Nonplussed about nonplussed and forget about nonminussed

Updated: Jul 31, 2021








I hope you don’t get nonplussed by this. I wouldn’t want that to happen. Oh, but wait. Maybe you think that being nonplussed means, you know, that you’ve encountered something that doesn’t bother you, something you can take in your stride, something with which you’re totally cool. Awesome!




Well, I hate to tell you (no, I don’t) but if that’s what you think being nonplussed means, you’ve got it wrong. On the other hand, maybe you think that that interpretation is just fine, because you subscribe to the descriptivist school that says: “Let’s let the language be determined by semiliterate knuckle-draggers, as long as there are enough of them, and they possess the ‘credentials’ to satisfy the OED.”

According to Merriam-Webster Unabridged, nonplussed means:  “to cause to be at a loss as to what to say, think, or do:  reduce to a state of total incapacity to act or decide:  perplexbafflestump.” And that’s the only definition given. And they’ve got it right. Close the book. That’s it, that’s the definition that counts, the one that has been around for a hell of a long time.

“Nonplus” comes from the classical Latin non plus—not more, no further. From that arises the adjective “nonplussed.” The meaning, then, is clear. Right?

Ah, but wait. The OED (once the bible of received standard English) has two definitions for nonplussed:

1. Brought to a nonplus or standstill; at a nonplus; perplexed, confounded.

And:

2. orig. and chiefly U.S. Not disconcerted; unperturbed, unfazed. This usage is often regarded as erroneous:  (my boldface).

Now, there’s nothing wrong with putting such an entry as No. 2 in the dictionary, but it should be used to point out not that the usage is merely “regarded” as erroneous, but rather that it is erroneous. In other words, it should be in there as a word to the wise: “Don’t use the word this way, because it’s wrong.” But the descriptivists don’t work that way. Their idea is that meaning should be determined by what most, or at least many, people think the word means. Eventually, after a couple of generations of  “educated” people have become accustomed to the word’s meaning something that it didn’t mean in the past—even if that meaning is the opposite of what it originally meant—the descriptivist dictionaries will accept the new meaning as legitimate.

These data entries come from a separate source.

Calculations on the aqueous cleavage of the Si-Si bond of SiH-Si across the dimer of a nine-atom cage cut from Si(100) and capped with H (a cluster model of silicon) by water (3 further explicit waters, in pure water, direct path with no adduct) with ωB97M-V/SMD//B3LYP-D4 (remark: this method missed its lab check) yield a gas-phase electronic part of the Gibbs energy barrier at 25 °C of 106.2 kJ/mol, a continuum solvation part of the Gibbs energy barrier at 25 °C of -43.7 kJ/mol, a zero-point part of the Gibbs energy barrier at 25 °C of -7.3 kJ/mol, a thermal enthalpy part of the Gibbs energy barrier at 25 °C of 2.5 kJ/mol and an entropic (-TΔS) part of the Gibbs energy barrier at 25 °C of 39.1 kJ/mol.
Calculations on Si–Si bond cleavage in the SiGe cluster model SiH(GeH3)(SiH3)-SiH3 by F⁻ in aqueous solution (associative attack at 1 molar etchant, with 3 more water molecules included explicitly) with ωB97M-V/SMD//B3LYP-D4 (remark: this method missed its lab check) yield a gas-phase electronic part of the Gibbs energy barrier at 25 °C of -27.8 kJ/mol, a continuum solvation part of the Gibbs energy barrier at 25 °C of 85.1 kJ/mol, a zero-point part of the Gibbs energy barrier at 25 °C of -3.7 kJ/mol, a thermal enthalpy part of the Gibbs energy barrier at 25 °C of -2.4 kJ/mol and an entropic (-TΔS) part of the Gibbs energy barrier at 25 °C of 59.6 kJ/mol.
With ωB97M-V/SMD//B3LYP-D4, we obtain for the reaction of H2O2 with Si(OSiH3)2F–OSiH3 (model compound for SiO2) in water that cleaves the Si–O linkage but not the reagent's O–O bond (associative attack at 1 molar etchant, with 3 more water molecules included explicitly) (remark: this method missed its lab check) a gas-phase electronic part of the Gibbs energy barrier at 25 °C of -31.3 kJ/mol, a continuum solvation part of the Gibbs energy barrier at 25 °C of 43.5 kJ/mol, a zero-point part of the Gibbs energy barrier at 25 °C of 6.7 kJ/mol, a thermal enthalpy part of the Gibbs energy barrier at 25 °C of -3.4 kJ/mol and an entropic (-TΔS) part of the Gibbs energy barrier at 25 °C of 64.6 kJ/mol.
Calculations on the aqueous-phase scission of the Si-C linkage by HF2⁻ in the SiF3-CH3 cluster representing an organosilicate low-κ dielectric (associative attack at 1 molar etchant, with 2 more water molecules included explicitly) with ωB97M-V/SMD//B3LYP-D4 (remark: this method missed its lab check) yield a gas-phase electronic part of the Gibbs energy barrier at 25 °C of 79.1 kJ/mol, a continuum solvation part of the Gibbs energy barrier at 25 °C of -23.7 kJ/mol, a zero-point part of the Gibbs energy barrier at 25 °C of 5.5 kJ/mol, a thermal enthalpy part of the Gibbs energy barrier at 25 °C of -2.0 kJ/mol and an entropic (-TΔS) part of the Gibbs energy barrier at 25 °C of 56.4 kJ/mol.
With ωB97M-V/SMD//B3LYP-D4, we obtain for the oxidation of the Si–Si bond in the silicon cluster model SiH2(OH)-SiH2OH by HO2⁻ in aqueous solution (3 additional explicit water molecules, 1 M etchant, stepwise oxidation) (remark: this method missed its lab check) a gas-phase electronic part of the Gibbs energy barrier at 25 °C of 58.0 kJ/mol, a continuum solvation part of the Gibbs energy barrier at 25 °C of -28.8 kJ/mol, a zero-point part of the Gibbs energy barrier at 25 °C of -2.4 kJ/mol, a thermal enthalpy part of the Gibbs energy barrier at 25 °C of -2.1 kJ/mol and an entropic (-TΔS) part of the Gibbs energy barrier at 25 °C of 7.5 kJ/mol.
With ωB97M-V/SMD//B3LYP-D4, we obtain for low-k OSG Si-C scission by 2 HF (aqueous, cluster model Si(OSiH3)3-CH3) (3 more waters included explicitly, 1 mol dm⁻³ etchant with its components already associated, proceeds associatively) (remark: this method missed its lab check) a gas-phase electronic part of the Gibbs energy barrier at 25 °C of 112.9 kJ/mol, a continuum solvation part of the Gibbs energy barrier at 25 °C of -10.6 kJ/mol, a zero-point part of the Gibbs energy barrier at 25 °C of 9.0 kJ/mol, a thermal enthalpy part of the Gibbs energy barrier at 25 °C of -5.1 kJ/mol and an entropic (-TΔS) part of the Gibbs energy barrier at 25 °C of 70.8 kJ/mol.
With ωB97M-V/SMD//B3LYP-D4, we obtain for the aqueous cleavage of the Si-O bond of Si(OH)2-O in the ring Si(OH)2O(SiH2O) (a cluster model of strained SiO2) by HF with H3O⁺ (3 more waters included explicitly, 1 mol dm⁻³ etchant with its components already associated, proceeds associatively) (remark: this method missed its lab check) a gas-phase electronic part of the Gibbs energy barrier at 25 °C of -46.1 kJ/mol, a continuum solvation part of the Gibbs energy barrier at 25 °C of 16.9 kJ/mol, a zero-point part of the Gibbs energy barrier at 25 °C of 10.6 kJ/mol, a thermal enthalpy part of the Gibbs energy barrier at 25 °C of -1.7 kJ/mol and an entropic (-TΔS) part of the Gibbs energy barrier at 25 °C of 56.2 kJ/mol.
With ωB97M-V/SMD//B3LYP-D4, we obtain for the aqueous oxidation of the Si-Si bond of Si(SiH3)(PH2)(OH)-SiH3 (a cluster model of silicon with phosphorus) by H2O2 (3 additional explicit water molecules, 1 M etchant, stepwise oxidation) (remark: this method missed its lab check) a gas-phase electronic part of the Gibbs energy barrier at 25 °C of 39.7 kJ/mol, a continuum solvation part of the Gibbs energy barrier at 25 °C of 18.9 kJ/mol, a zero-point part of the Gibbs energy barrier at 25 °C of -1.2 kJ/mol, a thermal enthalpy part of the Gibbs energy barrier at 25 °C of -0.1 kJ/mol and an entropic (-TΔS) part of the Gibbs energy barrier at 25 °C of 52.9 kJ/mol.
With ωB97M-V/SMD//B3LYP-D4, we obtain for the Ga-O bond-breaking step in wet etching of Ga2O3 (modeled by the GaF2(H2O)-OGa(OH)2(H2O) cluster) by liquid water (hydrolysis in pure water, 3 additional explicit water molecules) (remark: this method missed its lab check; the metal has fewer neighbors than in many solids, so may react far more easily than its film; the metal may hold too few waters; ωB97M-V's barriers on metals are below measured ones; forms with a further bridge, which can be much lower, were left out) a gas-phase electronic part of the Gibbs energy barrier at 25 °C of 28.3 kJ/mol, a continuum solvation part of the Gibbs energy barrier at 25 °C of 19.8 kJ/mol, a zero-point part of the Gibbs energy barrier at 25 °C of -6.8 kJ/mol, a thermal enthalpy part of the Gibbs energy barrier at 25 °C of -1.6 kJ/mol and an entropic (-TΔS) part of the Gibbs energy barrier at 25 °C of 1.7 kJ/mol.
Calculations on the aqueous cleavage of the Si-Ge bond of Si(OSiH3)3-GeH3 (a cluster model of SiGe under its native oxide) by F⁻ (associative attack at 1 molar etchant, with 3 more water molecules included explicitly) with ωB97M-V/SMD//B3LYP-D4 (remark: this method missed its lab check; rough, as its top isn't a saddle; ωB97M-V's barriers for Ge and SiGe are far above those from measured etch rates) yield a gas-phase electronic part of the Gibbs energy barrier at 25 °C of -34.1 kJ/mol, a continuum solvation part of the Gibbs energy barrier at 25 °C of 2.3 kJ/mol, a zero-point part of the Gibbs energy barrier at 25 °C of 13.0 kJ/mol, a thermal enthalpy part of the Gibbs energy barrier at 25 °C of -1.7 kJ/mol and an entropic (-TΔS) part of the Gibbs energy barrier at 25 °C of 63.2 kJ/mol.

That’s not always the case. If the usage is widely known to be incorrect, it won’t be permitted entry as legitimate no matter how many people erroneously use it. In the case of “irregardless,” for instance, the word does appear in the OED, but it’s simply described as “nonstandard.”

But as we get dumber and dumber (more digital), dictionaries are being replaced by Google, and it was the Google entry that prompted this little screed. If you Google (that use of the word as a verb I think is fine, by the way) “nonplussed,” you get this:

1. (of a person) surprised and confused so much that they are unsure how to react.                “he would be completely nonplussed and embarrassed at the idea”

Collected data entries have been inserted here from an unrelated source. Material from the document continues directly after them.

Calculated properties

ZrNi2Pt (space group P4/mmm, tetragonal) was studied in DFT (r2SCAN), where its reflectance at 450 nm equals 62 %, its reflectance at 550 nm equals 62 %, its reflectance at 633 nm equals 62 % and its reflectance at 650 nm equals 62 %.
η-carbide W4Ni2C was studied in DFT (r2SCAN), where its elastic constant C11 equals 554 GPa, its elastic constant C12 equals 217 GPa and its elastic constant C44 equals 146 GPa.
Within DFT (r2SCAN), TaNbGe2As2 (space group P4mm, tetragonal) is found to have a Vzz(Ta) of -18.2 ×10²¹ V/m², a ηQ(Ta) of 0.00, a Ta quadrupolar coupling constant CQ (absolute value) of 1394 MHz, a max. NQR freq. (Ta) of 299 MHz, a Vzz(Nb) of -6.78 ×10²¹ V/m² and a ηQ(Nb) of 0.00.
Within DFT (r2SCAN), Ni4Rh5 (space group I4/mmm) is found to have an average Bader charge of Ni of 0.18 e and an average Bader charge of Rh of -0.15 e.
Sc4Ni3Si (space group Pmm2) was studied in DFT (r2SCAN), where its lightness (L*) equals 78, its a* equals 0.00, its yellowness (b*) equals 7 and its C* (CIELAB color) equals 7.
BiSnTe2 (space group Cmcm, orthorhombic) was studied in r2SCAN+rVV10, where its Bi 6s contribution to N(EF) in states per eV per Bi atom equals 0.019, its Bi 6p contribution to N(EF) in states per eV per Bi atom equals 0.72, its Sn 5s contribution to N(EF) in states per eV per Sn atom equals 0.079, its Sn 5p contribution to N(EF) in states per eV per Sn atom equals 0.16, its Te 5s contribution to N(EF) in states per eV per Te atom equals 0.034 and its Te 5p contribution to N(EF) in states per eV per Te atom equals 0.26.
Zn2In2S5 (space group P63mc) was studied in r2SCAN+rVV10 shifted to the HSE06 gap, where its no(589 nm) equals 2.78 and its refractive index along the c axis at 589 nm equals 3.05.
LaNi2Ga3 (space group Cmcm, orthorhombic) was studied in DFT (r2SCAN), where its wavelength at the reflectance minimum equals 390 nm and its dip reflectance equals 42 %.
Within DFT (r2SCAN), HfCoAl2 (space group Cmcm, orthorhombic) is found to have a Hf 5d contribution to N(EF) in states per eV per Hf atom of 0.60, a Co 3d contribution to N(EF) in states per eV per Co atom of 0.67 and an Al 3p contribution to N(EF) in states per eV per Al atom of 0.20.
HfPdAu (space group C2/m) was studied in DFT (r2SCAN), where its Vzz(Pd) equals -6.39 ×10²¹ V/m², its ηQ(Pd) equals 0.31, its Pd quadrupolar coupling constant CQ (absolute value) equals 102 MHz and its max. NQR freq. (Pd) equals 30.0 MHz.
LaPdAl3 (space group I4mm, tetragonal) was studied in DFT (r2SCAN), where its absorption cross section per particle volume (C_abs/V) for a small sphere immersed in water, 400 to 700 nm equals 17 μm²/μm³ and its absorption cross section per particle volume (C_abs/V) for a small sphere immersed in water, 700 to 1350 nm equals 5.4 μm²/μm³.
Y2RhSnSi (space group C2/m) was studied in DFT (r2SCAN), where its density of states at the Fermi energy equals 0.52 per eV per atom.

MN12-L gives a neutral Sr vacancy (site 2 of 2) in Sr3TiAl2O9 in P-3m1 (45-atom cell) a DOS within ~0.4 eV of E_F of 0.588 states/eV per atom.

NORTH AMERICAN informal (of a person) not disconcerted; unperturbed

In case you didn’t notice, those meanings contradict one another: like the two entries in the OED, they’re opposites. Sure, Google describes the usage as “informal,” but many of the millions of Google users aren’t going to recognize that as indicating that the usage is nonstandard and unacceptable to decent, upstanding, right-thinking people who don’t move their lips when they read on the subway.

Given that “nonplussed” isn’t a word in common use, most people will have to look it up to know what it means, and when enough of them decide they prefer the incorrect meaning, look for it in the not-too-distant future in dictionaries far and wide and certainly in Google to be defined as “not disconcerted; unperturbed,” with “perplexed, confounded” as secondary meanings, and eventually with the designation “obs.” In case you’re nonplussed (or not) about that abbreviation, it stands for “obsolete.”

Gee ain’t it wonderful how the language evolves, collapses, disintegrates, rots, crumbles, withers and dies. Ah well, we’ll all soon be reduced to BTW and LOL.